Among the lines below, restate word for word only those from the line with "Within DFT (PBEsol), a" through the line with "The (110) surface", with both end lines kept.

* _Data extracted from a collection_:
======

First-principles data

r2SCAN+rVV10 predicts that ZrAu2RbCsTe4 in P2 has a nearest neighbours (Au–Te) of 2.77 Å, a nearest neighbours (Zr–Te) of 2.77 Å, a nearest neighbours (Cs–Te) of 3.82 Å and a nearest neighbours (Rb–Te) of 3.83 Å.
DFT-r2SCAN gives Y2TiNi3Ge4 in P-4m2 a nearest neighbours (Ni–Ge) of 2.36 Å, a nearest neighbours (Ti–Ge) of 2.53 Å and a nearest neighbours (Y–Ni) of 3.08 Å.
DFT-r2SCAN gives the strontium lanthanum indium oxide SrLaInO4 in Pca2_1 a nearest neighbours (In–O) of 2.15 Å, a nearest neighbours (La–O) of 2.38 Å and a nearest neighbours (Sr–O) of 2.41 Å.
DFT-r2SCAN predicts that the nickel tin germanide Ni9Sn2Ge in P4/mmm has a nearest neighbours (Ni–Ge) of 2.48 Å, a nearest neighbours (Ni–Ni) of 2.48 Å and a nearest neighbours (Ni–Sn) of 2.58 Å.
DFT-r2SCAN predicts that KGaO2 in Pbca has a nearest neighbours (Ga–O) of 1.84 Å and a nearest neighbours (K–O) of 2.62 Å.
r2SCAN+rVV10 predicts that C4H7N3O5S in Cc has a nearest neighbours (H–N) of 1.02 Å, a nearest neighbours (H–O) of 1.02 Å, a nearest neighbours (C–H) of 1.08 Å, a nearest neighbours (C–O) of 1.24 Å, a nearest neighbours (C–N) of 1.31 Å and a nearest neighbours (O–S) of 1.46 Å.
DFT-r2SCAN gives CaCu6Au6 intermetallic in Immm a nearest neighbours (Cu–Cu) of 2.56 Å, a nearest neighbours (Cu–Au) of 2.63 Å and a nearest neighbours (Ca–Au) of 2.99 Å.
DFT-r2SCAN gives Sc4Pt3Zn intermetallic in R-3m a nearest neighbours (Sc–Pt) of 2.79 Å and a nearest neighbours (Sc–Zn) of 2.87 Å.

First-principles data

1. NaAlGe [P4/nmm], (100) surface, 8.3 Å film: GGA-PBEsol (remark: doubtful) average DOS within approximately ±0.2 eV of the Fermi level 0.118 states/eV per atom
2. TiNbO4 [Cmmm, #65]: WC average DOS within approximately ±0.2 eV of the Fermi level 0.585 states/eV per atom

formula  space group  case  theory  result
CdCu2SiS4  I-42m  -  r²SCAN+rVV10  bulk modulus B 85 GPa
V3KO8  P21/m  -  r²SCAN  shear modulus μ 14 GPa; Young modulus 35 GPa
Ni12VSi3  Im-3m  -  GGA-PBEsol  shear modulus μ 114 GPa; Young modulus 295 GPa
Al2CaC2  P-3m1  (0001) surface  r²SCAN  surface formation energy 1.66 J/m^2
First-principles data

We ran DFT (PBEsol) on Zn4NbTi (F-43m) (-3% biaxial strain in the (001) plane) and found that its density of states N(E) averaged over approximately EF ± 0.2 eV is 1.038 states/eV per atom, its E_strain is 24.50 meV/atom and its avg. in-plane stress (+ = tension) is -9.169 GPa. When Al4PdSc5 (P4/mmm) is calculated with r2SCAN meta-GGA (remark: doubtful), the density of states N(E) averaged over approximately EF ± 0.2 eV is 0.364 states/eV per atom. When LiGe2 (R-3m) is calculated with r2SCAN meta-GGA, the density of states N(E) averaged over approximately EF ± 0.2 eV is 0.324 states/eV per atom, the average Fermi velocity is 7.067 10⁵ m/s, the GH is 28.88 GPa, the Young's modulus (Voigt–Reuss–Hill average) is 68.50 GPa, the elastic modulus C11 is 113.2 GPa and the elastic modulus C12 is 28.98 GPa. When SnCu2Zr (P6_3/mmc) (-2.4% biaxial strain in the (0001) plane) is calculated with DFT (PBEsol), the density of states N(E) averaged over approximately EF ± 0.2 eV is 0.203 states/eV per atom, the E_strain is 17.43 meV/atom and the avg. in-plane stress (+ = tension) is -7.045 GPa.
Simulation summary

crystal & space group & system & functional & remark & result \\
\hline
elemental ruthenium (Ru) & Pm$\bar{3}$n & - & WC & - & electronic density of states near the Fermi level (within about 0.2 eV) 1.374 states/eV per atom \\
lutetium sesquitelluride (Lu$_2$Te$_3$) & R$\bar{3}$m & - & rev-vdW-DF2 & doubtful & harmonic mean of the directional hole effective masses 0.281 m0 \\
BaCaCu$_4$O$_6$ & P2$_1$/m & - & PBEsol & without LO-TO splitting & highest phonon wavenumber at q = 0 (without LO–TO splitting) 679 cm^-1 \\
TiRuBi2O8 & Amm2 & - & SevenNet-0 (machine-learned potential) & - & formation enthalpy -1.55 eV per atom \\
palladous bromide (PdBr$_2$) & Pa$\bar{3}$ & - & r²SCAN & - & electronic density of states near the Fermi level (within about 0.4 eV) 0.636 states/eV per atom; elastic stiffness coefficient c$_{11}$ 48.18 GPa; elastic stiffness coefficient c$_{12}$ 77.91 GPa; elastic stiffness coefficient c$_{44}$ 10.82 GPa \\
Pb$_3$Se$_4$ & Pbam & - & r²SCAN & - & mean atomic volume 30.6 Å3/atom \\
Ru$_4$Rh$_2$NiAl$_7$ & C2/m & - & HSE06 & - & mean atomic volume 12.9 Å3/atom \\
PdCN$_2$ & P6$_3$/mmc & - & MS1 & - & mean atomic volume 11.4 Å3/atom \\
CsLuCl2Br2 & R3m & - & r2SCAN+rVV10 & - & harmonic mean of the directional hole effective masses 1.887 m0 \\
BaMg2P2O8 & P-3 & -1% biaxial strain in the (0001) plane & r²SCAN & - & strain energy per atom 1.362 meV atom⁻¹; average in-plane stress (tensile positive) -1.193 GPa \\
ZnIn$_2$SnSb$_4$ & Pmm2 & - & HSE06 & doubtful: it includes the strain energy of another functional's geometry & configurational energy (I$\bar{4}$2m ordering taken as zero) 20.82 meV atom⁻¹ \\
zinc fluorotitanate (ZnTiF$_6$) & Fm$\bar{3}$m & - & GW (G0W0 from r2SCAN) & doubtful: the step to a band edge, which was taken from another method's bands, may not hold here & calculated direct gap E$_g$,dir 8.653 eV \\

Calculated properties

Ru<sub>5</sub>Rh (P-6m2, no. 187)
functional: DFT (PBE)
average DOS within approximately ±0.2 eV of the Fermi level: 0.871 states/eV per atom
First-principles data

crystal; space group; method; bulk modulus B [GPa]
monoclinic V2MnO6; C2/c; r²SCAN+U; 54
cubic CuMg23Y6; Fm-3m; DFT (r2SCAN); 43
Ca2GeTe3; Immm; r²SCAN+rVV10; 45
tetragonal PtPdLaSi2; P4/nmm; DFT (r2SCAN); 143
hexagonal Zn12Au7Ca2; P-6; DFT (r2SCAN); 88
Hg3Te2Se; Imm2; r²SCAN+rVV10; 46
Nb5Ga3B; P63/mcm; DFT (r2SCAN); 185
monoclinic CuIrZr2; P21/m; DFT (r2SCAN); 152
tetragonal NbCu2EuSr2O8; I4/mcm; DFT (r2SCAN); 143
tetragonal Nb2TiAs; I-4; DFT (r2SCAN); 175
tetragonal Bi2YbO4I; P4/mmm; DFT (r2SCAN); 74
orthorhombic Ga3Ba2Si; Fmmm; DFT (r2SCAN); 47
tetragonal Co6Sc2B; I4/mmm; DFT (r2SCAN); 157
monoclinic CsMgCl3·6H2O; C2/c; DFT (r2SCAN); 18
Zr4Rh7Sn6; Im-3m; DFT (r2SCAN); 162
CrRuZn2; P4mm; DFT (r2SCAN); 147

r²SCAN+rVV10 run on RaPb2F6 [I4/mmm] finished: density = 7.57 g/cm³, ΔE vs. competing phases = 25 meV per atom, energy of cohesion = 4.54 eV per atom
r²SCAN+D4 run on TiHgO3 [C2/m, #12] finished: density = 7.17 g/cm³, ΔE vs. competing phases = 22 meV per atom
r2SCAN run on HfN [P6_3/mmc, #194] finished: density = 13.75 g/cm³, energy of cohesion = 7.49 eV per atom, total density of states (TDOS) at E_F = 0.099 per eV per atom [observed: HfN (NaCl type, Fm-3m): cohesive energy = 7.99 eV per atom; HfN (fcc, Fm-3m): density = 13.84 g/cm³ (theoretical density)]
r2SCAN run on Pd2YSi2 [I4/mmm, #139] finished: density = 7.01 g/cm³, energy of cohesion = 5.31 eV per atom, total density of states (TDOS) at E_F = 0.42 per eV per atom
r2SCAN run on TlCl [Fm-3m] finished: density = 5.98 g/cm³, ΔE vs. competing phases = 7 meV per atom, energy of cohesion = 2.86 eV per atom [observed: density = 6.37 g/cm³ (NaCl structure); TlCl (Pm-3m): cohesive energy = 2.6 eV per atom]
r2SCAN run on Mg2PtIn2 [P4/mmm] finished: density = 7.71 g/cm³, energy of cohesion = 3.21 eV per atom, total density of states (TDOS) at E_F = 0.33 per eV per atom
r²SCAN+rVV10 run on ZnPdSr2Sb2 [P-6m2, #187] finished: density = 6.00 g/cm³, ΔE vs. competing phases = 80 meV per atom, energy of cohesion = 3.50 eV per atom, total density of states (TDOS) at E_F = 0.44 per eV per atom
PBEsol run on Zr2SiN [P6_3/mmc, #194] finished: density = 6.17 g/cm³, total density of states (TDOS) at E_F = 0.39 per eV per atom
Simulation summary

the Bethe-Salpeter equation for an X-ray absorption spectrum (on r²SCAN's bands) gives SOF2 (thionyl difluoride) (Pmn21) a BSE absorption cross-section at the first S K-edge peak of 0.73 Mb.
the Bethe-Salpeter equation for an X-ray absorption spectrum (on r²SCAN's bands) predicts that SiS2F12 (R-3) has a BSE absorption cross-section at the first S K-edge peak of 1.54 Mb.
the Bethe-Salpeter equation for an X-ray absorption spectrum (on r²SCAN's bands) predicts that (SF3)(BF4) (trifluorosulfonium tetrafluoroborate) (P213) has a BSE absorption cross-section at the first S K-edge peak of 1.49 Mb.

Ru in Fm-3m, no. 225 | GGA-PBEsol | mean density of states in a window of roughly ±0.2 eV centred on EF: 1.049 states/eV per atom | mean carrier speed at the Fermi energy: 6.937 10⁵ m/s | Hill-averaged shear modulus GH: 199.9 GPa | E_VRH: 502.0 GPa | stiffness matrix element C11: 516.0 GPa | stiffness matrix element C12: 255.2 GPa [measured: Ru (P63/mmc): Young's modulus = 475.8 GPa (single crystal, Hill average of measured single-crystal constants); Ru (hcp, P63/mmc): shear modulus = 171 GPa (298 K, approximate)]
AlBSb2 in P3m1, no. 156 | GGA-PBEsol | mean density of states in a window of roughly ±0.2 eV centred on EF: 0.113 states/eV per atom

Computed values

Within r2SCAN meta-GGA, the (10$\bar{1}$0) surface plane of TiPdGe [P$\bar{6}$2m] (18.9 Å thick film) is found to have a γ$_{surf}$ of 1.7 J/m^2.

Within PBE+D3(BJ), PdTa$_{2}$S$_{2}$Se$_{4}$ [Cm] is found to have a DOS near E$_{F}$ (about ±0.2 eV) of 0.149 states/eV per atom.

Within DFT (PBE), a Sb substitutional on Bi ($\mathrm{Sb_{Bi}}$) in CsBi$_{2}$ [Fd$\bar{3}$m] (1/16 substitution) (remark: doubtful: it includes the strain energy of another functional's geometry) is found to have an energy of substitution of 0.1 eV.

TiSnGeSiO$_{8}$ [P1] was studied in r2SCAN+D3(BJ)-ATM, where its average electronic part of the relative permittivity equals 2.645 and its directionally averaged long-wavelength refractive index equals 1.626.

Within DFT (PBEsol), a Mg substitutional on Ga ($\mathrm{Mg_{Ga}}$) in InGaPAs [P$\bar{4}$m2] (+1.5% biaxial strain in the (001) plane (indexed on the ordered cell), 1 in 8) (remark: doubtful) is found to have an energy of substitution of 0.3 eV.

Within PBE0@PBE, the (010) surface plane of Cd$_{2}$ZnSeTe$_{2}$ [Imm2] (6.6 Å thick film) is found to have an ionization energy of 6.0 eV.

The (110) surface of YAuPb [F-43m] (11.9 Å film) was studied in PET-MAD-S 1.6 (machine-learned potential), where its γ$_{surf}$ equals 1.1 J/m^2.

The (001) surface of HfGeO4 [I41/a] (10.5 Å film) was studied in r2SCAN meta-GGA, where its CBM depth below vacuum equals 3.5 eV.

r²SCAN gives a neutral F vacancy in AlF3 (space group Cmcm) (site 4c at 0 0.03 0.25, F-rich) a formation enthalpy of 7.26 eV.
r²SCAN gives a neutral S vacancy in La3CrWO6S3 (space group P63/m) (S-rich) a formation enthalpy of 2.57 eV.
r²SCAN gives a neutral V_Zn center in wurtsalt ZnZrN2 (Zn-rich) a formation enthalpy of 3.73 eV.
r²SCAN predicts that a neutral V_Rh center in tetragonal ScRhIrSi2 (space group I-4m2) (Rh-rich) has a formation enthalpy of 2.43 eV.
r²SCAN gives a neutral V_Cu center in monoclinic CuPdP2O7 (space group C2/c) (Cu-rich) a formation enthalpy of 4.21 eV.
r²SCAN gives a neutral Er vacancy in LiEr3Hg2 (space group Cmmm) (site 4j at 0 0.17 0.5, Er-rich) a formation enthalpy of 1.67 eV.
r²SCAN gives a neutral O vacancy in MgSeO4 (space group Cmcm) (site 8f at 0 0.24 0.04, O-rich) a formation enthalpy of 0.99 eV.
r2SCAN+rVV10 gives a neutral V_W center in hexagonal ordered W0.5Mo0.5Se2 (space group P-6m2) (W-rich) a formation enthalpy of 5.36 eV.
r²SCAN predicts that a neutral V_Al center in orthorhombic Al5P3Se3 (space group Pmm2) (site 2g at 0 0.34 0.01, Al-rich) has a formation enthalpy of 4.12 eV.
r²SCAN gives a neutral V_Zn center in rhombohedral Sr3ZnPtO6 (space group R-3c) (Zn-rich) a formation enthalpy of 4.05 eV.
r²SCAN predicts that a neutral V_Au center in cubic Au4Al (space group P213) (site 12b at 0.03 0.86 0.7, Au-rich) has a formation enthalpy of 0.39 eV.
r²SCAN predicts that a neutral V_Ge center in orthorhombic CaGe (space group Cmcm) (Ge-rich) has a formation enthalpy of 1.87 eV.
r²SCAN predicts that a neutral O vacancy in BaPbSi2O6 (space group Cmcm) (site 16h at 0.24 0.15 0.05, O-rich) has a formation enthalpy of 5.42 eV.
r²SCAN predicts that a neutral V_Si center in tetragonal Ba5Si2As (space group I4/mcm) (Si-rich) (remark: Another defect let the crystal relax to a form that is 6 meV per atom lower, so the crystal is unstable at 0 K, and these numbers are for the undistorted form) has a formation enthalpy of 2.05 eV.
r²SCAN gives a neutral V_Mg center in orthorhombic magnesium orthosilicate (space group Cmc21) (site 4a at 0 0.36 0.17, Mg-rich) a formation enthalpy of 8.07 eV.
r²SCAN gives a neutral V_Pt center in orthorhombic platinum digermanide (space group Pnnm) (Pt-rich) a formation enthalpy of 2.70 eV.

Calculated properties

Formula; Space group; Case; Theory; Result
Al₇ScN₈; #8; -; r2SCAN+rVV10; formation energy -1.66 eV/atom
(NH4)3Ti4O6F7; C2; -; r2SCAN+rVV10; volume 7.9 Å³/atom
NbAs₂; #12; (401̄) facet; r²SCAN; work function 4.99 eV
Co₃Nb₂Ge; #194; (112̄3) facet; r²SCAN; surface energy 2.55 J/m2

======

* _Answer for the task_:
Within DFT (PBEsol), a Mg substitutional on Ga ($\mathrm{Mg_{Ga}}$) in InGaPAs [P$\bar{4}$m2] (+1.5% biaxial strain in the (001) plane (indexed on the ordered cell), 1 in 8) (remark: doubtful) is found to have an energy of substitution of 0.3 eV.

Within PBE0@PBE, the (010) surface plane of Cd$_{2}$ZnSeTe$_{2}$ [Imm2] (6.6 Å thick film) is found to have an ionization energy of 6.0 eV.

The (110) surface of YAuPb [F-43m] (11.9 Å film) was studied in PET-MAD-S 1.6 (machine-learned potential), where its γ$_{surf}$ equals 1.1 J/m^2.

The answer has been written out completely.